Virtus.pro released a statement on Friday in response to ESL barring teams with “apparent ties” to the Russian government from competing in the ESL Pro League Season 15 Counter-Strike: Global Offensive tournament on Wednesday. In ESL’s statement, the organization said it would allow Russian players the option to participate in the event under a different name, without club jerseys, in response to Russia’s invasion of Ukraine.
Virtus.pro responded by claiming that ESL inquired into their legal and financial ownership along with country of registration, partnership deals and whether their affiliates are subjected to sanctions. Virtus.pro alleged that this was a “formality” and that ESL disqualified them for “no rational reasons … apart from prejudice and pressure from the outside.”
— Virtus.pro (@virtuspro) March 4, 2022
“ESL publicly announced that the reason for our disqualification was alleged connection to the government and companies that are now connected to sanctions,” the Virtus.pro statement reads. “However, there was quite different wording in private texting: even though we are not connected to the government, WE MAKE AN IMPRESSION of it being true. We can’t tolerate this kind of behavior. There are no rational reasons to suspend us from playing in tournaments, apart from prejudice and pressure from the outside.”
According to a breakdown on Dust2.us of Virtus.pro’s ownership group, ESforce Holding, the holding company is wholly owned by VK, which has a controlling ownership by MagaFon Technology — a business partnership between Sogaz, Gazprom and Rostec. All of those three partnership companies have been the target of sanctions by the United States and the European Union.

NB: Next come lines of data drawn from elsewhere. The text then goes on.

Na4Ga3Ti3O12I (P-43n); ML-r2SCAN; effective mass (holes): 38 m0
F6Fr2InK (Fm-3m, #225); ML-r2SCAN; effective mass (holes): 8.9 m0
Mn3O4RbTl (P63, #173); ML-r²SCAN+U, without spin-orbit coupling, averaged at 300 K, over all directions; average effective mass of holes: 5.7 m0
ordered Rb2Sr0.75Ca0.25Be2TeSe3 (C2/m, #12); ML-r²SCAN+rVV10; effective mass (holes): 0.92 m0
CuMgTiO4 (Imma); ML-r2SCAN; effective mass (holes): 3.00 m0
CaOSeZn (Cmc21, #36); ML-r2SCAN; effective mass (holes): 0.83 m0
BeGe2N4Zn (Pmn21, #31); ML-r2SCAN; effective mass (holes): 1.15 m0
Sr3CaLa2Nb2N8 (P2); ML-r2SCAN; effective mass (holes): 1.79 m0
PuI3Cl (Imma); ML-r²SCAN+rVV10; effective mass (holes): 1.62 m0
Br6KPa (R-3m, #166); ML-r²SCAN+rVV10; effective mass (holes): 1.77 m0
SrSnF4 (P4/nmm); ML-r²SCAN+rVV10; effective mass (holes): 2.37 m0
Al2BiO8Ru (Cmmm, #65); ML-r2SCAN; effective mass (holes): 2.87 m0
CeCuGeLi3O11P2 (P-1, #2); ML-r²SCAN+U; effective mass (holes): 29.8 m0
chalcopyrite GeMgSb2; ML-r2SCAN; effective mass (holes): 0.289 m0
B6Be4O12S (P63mc, #186); ML-r2SCAN; effective mass (holes): 5.1 m0
LaCuZnAs2 (P3m1); ML-r2SCAN; effective mass (holes): 0.323 m0
Ca6CrN5 (P63/mcm, #193); ML-r2SCAN; effective mass (holes): 14.6 m0
C8H2O3Cl2 (C2/c, #15); ML-r²SCAN+rVV10; effective mass (holes): 5.1 m0
Mg4P3Rb (P4/mmm, #123); ML-r2SCAN; effective mass (holes): 1.11 m0
Cd3Cl6O7Pb6Sn (Cmm2, #35); ML-r²SCAN+rVV10; effective mass (holes): 2.44 m0
AgEr6I10 (P-1, #2); ML-r²SCAN+rVV10; effective mass (holes): 1.89 m0
Ag2As4O15Pd3Zn (P-1, #2); ML-r2SCAN; effective mass (holes): 6.9 m0
C16H18O6 (P-1, #2); ML-r²SCAN+rVV10; effective mass (holes): 6.6 m0
C10H6Cl3SbTe2S (P-1); ML-r²SCAN+rVV10; effective mass (holes): 2.60 m0
RaLa2Al2O7 (I4/mmm); ML-r2SCAN; effective mass (holes): 1.99 m0
AlPt2SbZr2 (I-42d, #122); ML-r2SCAN; effective mass (holes): 1.52 m0
ordered Cs0.5Rb0.5N3 (I422, #97); ML-r2SCAN; effective mass (holes): 5.7 m0
AlMg3Sb3 (Pnma, #62); ML-r2SCAN; effective mass (holes): 0.35 m0
Hg2Mo5Se16 (P2/c, #13); ML-r2SCAN; effective mass (holes): 2.50 m0
Br2F2Si (C2/c, #15); ML-r²SCAN+rVV10; effective mass (holes): 4.3 m0
MnO6TiTl2 (R3m, #160); ML-r²SCAN+U; effective mass (holes): 1.90 m0
O7S3Si2Y4 (I41/amd, #141); ML-r2SCAN; effective mass (holes): 2.68 m0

Virtus.pro also announced an investment of over $100 million from USM Holdings, a company owned by Russian oligarch Alisher Usmanov in 2015. Usmanov has been the subject of sanctions by the United Kingdom.

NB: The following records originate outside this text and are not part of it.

Estimates, from a fitted model

Columns: ML-estimated enthalpy of formation [eV atom⁻¹]; ML-estimated isotropic shear modulus [GPa]; ML-estimated Debye θ [K]; ML-estimated volume per atom [Å^3]; ML-estimated thermal conductivity κ [W/(m K)]
CeTi | -0.04, 18.1, 180, 25, 10.5
Ru7Sn3 | 0.02, 65, 290, 15.5, 9.6
Cu3AsS3 [P2_1/c, No. 14] | -0.25, 15.3, 220, 18.1, 0.81
RbTaB2O6 | -2.8, 35.7, 360, 13.6, 2.96
Gd2Pt6Xe | -0.8, 56, 210, 18.5, 15.2
MnNi2 | -0.13, 78, 430, 11.9, 50.0
Na5Pd2O6 | -1.3, 38.0, 400, 12.0, 3.65
InMn2 | 0.00, 51, 330, 15.8, 13.5
SnRu | -0.19, 66, 300, 18.1, 15.1
InOCl | -1.7, 22.0, 240, 19.0, 6.3
LiBe | 0.03, 22.1, 600, 13.0, 71
Y2S5 | -1.8, 32.5, 320, 21, 2.42
Y3Te2S2 [C2/m, No. 12] | -2.0, 30.0, 250, 27, 3.88
FeRuO3 | -1.4, 77, 510, 10.2, 8.9
Zr2As12N18O7 | -0.31, 28.6, 350, 16.0, 4.75
C3N [Cmmm, No. 65] | 0.19, 35.6, 520, 11.4, 40.3
MgBi2 | -0.18, 12.9, 140, 30, 13.6
RuPt2 | 0.01, 133, 360, 14.5, 86
HgH [I4/mmm, No. 139] | 0.18, 8.1, 110, 16.1, 9.9
HgLi2O2 | -1.5, 23.6, 260, 12.7, 4.37
Gd2TeO5 | -2.9, 43.1, 320, 15.1, 1.68
LiBrO3 | -0.74, 19.4, 320, 13.3, 1.43
Zn0.3Co0.7S0.89 [Fm-3m] | -0.60, 44.7, 370, 15.6, 3.58
FeSe0.82S0.18 | -0.40, 21.8, 220, 18.5, 3.23
GaH2PO5 | -2.0, 48.7, 540, 9.3, 3.69
V0.8W0.2N2 | -0.50, 108, 610, 10.2, 12.1
KTiON | -2.0, 38.6, 420, 15.3, 5.0
Mg5O3 | -2.2, 68, 700, 11.7, 31.9
LiSb | -0.44, 14.7, 220, 22, 6.8
Ag3FeCl6 | -0.8, 8.6, 160, 22, 0.57
ScIn | -0.54, 29.5, 260, 23, 30.6
Se3N4 | 0.60, 7.4, 170, 19.2, 2.62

Properties predicted by machine learning for known or invented materials:

| crystal | space group | case | method | remark | result |
|---|---|---|---|---|---|
| CsTiV2O7 | P21/c | - | ML-r2SCAN+U shifted to the HSE06 gap | - | maximum theoretical PV efficiency for a 0.5-micrometer-thick absorber (direct absorption only) 13.3 % |
| GdSF | No. 129 | - | ML-r2SCAN shifted to the HSE06 gap | - | predicted onset–gap separation (E_onset − E_gap) 0.490 eV |
| Ag3NbTe4 | No. 215 | - | ML-r2SCAN+rVV10 | - | Young's modulus E 28.4 GPa |
| Sr2CaS3 | No. 164 | at 300 K | ML-r2SCAN+rVV10 | - | κ_lat (c axis) 8.2 W/m·K |
| FeCo3F12 | No. 173 | - | ML-DFT-r2SCAN | - | hole effective mass along the c axis 8.7 m_0 |
| Sc3SiZn2 | No. 123 | - | ML-DFT-r2SCAN | - | width of the photon-energy range with hyperbolic dispersion 0.000 eV |
| Mg5Al3Ag4Pd3 | No. 191 | - | ML-DFT-r2SCAN | - | Im(ε) at 633 nm 16.1 |
| Au2Ga on Si(110) | - | - | ML-r2SCAN with HSE06 band edges | this method failed a lab check | Φ_Bp 0.34 eV |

# Neural-network predictions

| Formula | Space group | Method | Plasma frequency [eV] |
|---|---|---|---|
| Sr₄Zn₇Sn₂Bi₇ | P6̄m2, no. 187 | ML-r²SCAN+rVV10 | 3.18 |
| Ta₇V₆AgGeW₅ | P1, no. 1 | ML-r²SCAN | 2.71 |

Machine-learning estimates for materials that may not exist.

[ML-r2SCAN meta-GGA] Sc₃HfMo₃ in Cmcm, No. 63: bulk elastic modulus = 109 GPa
[ML-HSE06 hybrid DFT] Y₃ScO₆ in Pbam, No. 55: ion-clamped dielectric constant = 3.8
[ML-r2SCAN meta-GGA] Rb₂PdSnF₈ in P1̄, No. 2: static dielectric constant κ = 5.3
[ML-r2SCAN meta-GGA] amorphous SiO₂/HfO₂ stack with an oxide layer whose cations are 75% tin and 25% tantalum (remark: a learned potential made the glass; this method failed a lab check; the HfO2 is largely crystalline): ΔVt = -0.09 V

In their statement, Virtus.pro went on to say that they will not exempt their players from playing in the ESL event, and that they will “support their decision.”

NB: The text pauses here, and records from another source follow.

Within ML-HSE06+D3, ZnGaPOF6 (P3) is found to have an estimated band-gap energy of 5.24 eV.
Within ML-r²SCAN, Sc3HfNi4 (I4/mmm) is found to have a formation energy from the elements of -0.46 eV atom⁻¹.
Within ML-r²SCAN+rVV10, Cs4Rb8Sn3Se3O6 (Cc) is found to have a formation energy from the elements of -1.43 eV atom⁻¹.
A (100) slab of PdGeS (P2_13) was studied in ML-r²SCAN, where its E_vac − EF equals 5.02 eV.
Within ML-r²SCAN+rVV10 with HSE06 band edges, cubic NbN(100) deposited on hexagonal SrCuAs(10-10) (remark: this method failed a lab check) is found to have an electron injection barrier of 0.47 eV.
a-La–B–Si–Ba–O–N (19.1 at.% La, 18.2 at.% B, 2.5 at.% Si, 1.7 at.% Ba, 50.3 at.% O and 8.2 at.% N) was studied in ML-r²SCAN with HSE06's shift (remark: a learned potential made the glass; this method failed a lab check), where its estimated optical band gap Eg from the Tauc plot equals 4.74 eV.
a ZrNi3/ZnO(10-10) stack was studied in ML-r²SCAN, where its interface energy E_int equals -0.32 J/m².
Within ML-r²SCAN+rVV10, amorphous Al31Ba26W23Ti20 oxide (remark: a learned potential made the glass) is found to have a formation energy per atom of -3.03 eV atom⁻¹.
LaInS3 (C2/m) was studied in ML-r²SCAN, where its me* equals 0.69 m_e.
Within ML-r²SCAN, a (102) slab of Ti5Ge4 (Pnma) is found to have an E_vac − EF of 4.20 eV.
Within ML-r²SCAN with HSE06 band edges, a Ta2Co/α-Ga2O3(0001) stack (remark: this method failed a lab check) is found to have an electron injection barrier of 0.08 eV.
the MgV/a-Al2O3 interface was studied in ML-r²SCAN (remark: a learned potential made the glass; this method failed a lab check), where its effective metal work function equals 3.41 eV.
Within ML-HSE06+SOC, the In0.3125Al0.6875As0.25Sb0.75/InAs interface (substrate: GaAs(001)) (remark: this method failed a lab check) is found to have a conduction band lineup (InAs measured from In0.3125Al0.6875As0.25Sb0.75) of -0.66 eV.
Within ML-r²SCAN, a (0001) slab of YCu3S3 (R-3) is found to have a surface energy of 0.36 J/m².
Within ML-r²SCAN, ZrPdCuSi2 (I-4m2) is found to have a direction-averaged coefficient of linear thermal expansion (CLTE) at 300 K of 10.0 ×10⁻⁶ K⁻¹.
Within ML-HSE, a-Si–Ta–Al–O (14.1 at.% Si, 11.1 at.% Ta, 7.5 at.% Al and 67.3 at.% O) (remark: a learned potential made the glass) is found to have an estimated band gap including tail states of 4.91 eV.
Within ML-r²SCAN, a-Si–Ca–O–N (36.3 at.% Si, 3.2 at.% Ca, 30.3 at.% O and 30.3 at.% N) (remark: a learned potential made the glass) is found to have an ε(0) of 7.02.
Within ML-r²SCAN+rVV10, a-Si–Al–Ti–Hf–O (25.6 at.% Si, 4.4 at.% Al, 2.7 at.% Ti, 1.4 at.% Hf and 65.9 at.% O) (remark: a learned potential made the glass) is found to have a modulus of elasticity of 69 GPa.
Rb2PbO3 (Pnma) (at 300 K) was studied in ML-r²SCAN, where its lattice thermal conductivity κl in the absence of isotopic disorder equals 1.13 W m⁻¹ K⁻¹.
Within ML-r²SCAN, the crystalline RuRe/a-HfO2 interface, with 7 interfacial O atoms per nm² (remark: a learned potential made the glass) is found to have a work of separation with slabs frozen at the interface geometry of 1.79 J/m².
Within ML-r²SCAN+rVV10 with HSE06 band edges, 1L-SnSe2 contacted by IrO2(110) (remark: this method failed a lab check) is found to have an electron injection barrier of 0.49 eV.
Sr3Zr7ScN9 (C2/m) was studied in ML-r²SCAN+rVV10, where its formation energy from the elements equals -1.67 eV atom⁻¹.
nickel dinitrate (Ni(NO3)2) (R-3) was studied in ML-HSE, where its estimated band-gap energy equals 4.71 eV.
lanthanum gallium oxide (LaGaO3) (Pnma) was studied in ML-r²SCAN, where its isotopically pure average lattice thermal conductivity at 300 K (r2SCAN, BTE) equals 5.0 W m⁻¹ K⁻¹.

“We are facing a prime example of ‘the cancel culture.’ However in this case, there are no ultimatums that are supposed to push us towards certain actions. That’s why we won’t respond to this aggression with aggression of our own by forbidding our players to play in this tournament,” the statement reads.
The Russian team has two players of Russian nationality on their active roster, as well as two from Kazakhstan and one from Latvia.